Secondly, the concept of hybrid should no longer apply to the workplace because it highlights the differences between the environments where work happens.
This could be useful when looking at work from the perspective of the office, but it is not when thinking about the future of the workplace.
Think about this: we don’t say GREEN is “hybrid YELLOW and BLUE,” it is GREEN. Getting hybrid right is not the same as getting the workplace right. We can get yellow and blue right, and not achieve green.
The Three Principles of FSW
The full-spectrum workplace is built upon three key principles.
1.The workplace is an ecosystem of work across the four quadrants:
The workplace comprises the four combinations of locations and concurrency — not just one, or two. Each contributes to different types of work, and their cumulative value is realized when measured as a whole.
2.Each organization has a unique and dynamic FSW setting:
The optimal distribution of work across the quadrants emerges from the intrinsically unique combination of the organization’s objectives and the way they are achieved through its management and organizational culture.
Not only do no two organizations have the same configuration, but also each organization’s configuration will change through time.
3.Crossing quadrants is as important as each quadrant:
The strength of FSW lies in identifying the opportunities to create workflows across quadrants and generating synergies across them.
Management (M) is at the center of the FSW because it modulates the distribution of work across the quadrants, as shown in Figure 3 below.
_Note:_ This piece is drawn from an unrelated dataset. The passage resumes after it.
{"formula": "Hf2ZrSiC4", "sg": "P3m1", "case": "(11-20) surface, 7.0 Å film", "xc": "DFT-r2SCAN", "surface energy [J/m^2]": 1.79}
{"formula": "Ta2CN (110)", "sg": "Cmc2_1", "case": "film 12.4 angstroms in thickness", "xc": "DFT-HSE06", "remark": "doubtful: it includes the strain energy of another functional's geometry", "surface energy [J/m^2]": 2.90}
{"formula": "Rb2NaMnF6 (100)", "sg": "I4/mmm", "case": "film 5.9 angstroms in thickness", "xc": "HISS", "remark": "doubtful: it includes the strain energy of another functional's geometry", "surface energy [J/m^2]": 0.39}
{"formula": "Zr2PtNiGe4", "sg": "Pm", "xc": "DFT-r2SCAN", "electronic density of states near the Fermi level (within about 0.4 eV) [states/eV per atom]": 0.419}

The above example illustrates how a project team could be (1) briefed in a Synchronous Distributed environment such as a video conference; followed by (2) a Synchronous Collocated face-to-face meeting and then progress work to occur in (3) a variety of environments.
Synergies, Not Tradeoffs
On the size/growth orientation framework, the authors argue that the resulting workplace comes with difficult trade-offs. Decisions on size will result in a trade-off of collaborative creativity versus individual productivity; and decisions on growth orientation on the agility to change an expand versus coordination.
In the FSW, using different quadrants (environments) do not result in trade-offs, but synergies. For example, research suggests that “organizations should be redesigned to intermittently isolate people from each other’s work for best collective performance in solving complex problems.”
Working Asynchronous Distributed (AD) and Synchronous Collocated (SC) can be better for innovation than only rallying employees back to the office, Figure 4.
The view that no one quadrant is inherently better than another and that most tasks are composed of a series of communication processes that benefit from different quadrants (therefore no compromises, but synergies), is comprehensively explained in A theory of media synchronicity.
Getting the FSW Framework to Work
The FSW shifts the value proposition of the workplace upstream, before it is committed to the office and secondary environments.
This framework requires a rethinking of allocation of work with its place based on location and concurrency. It’s an inherently dynamic model, with varying and shifting configurations just like the nature of the organization, its culture, its objectives, and the tasks required to fulfill them, see Figure 5.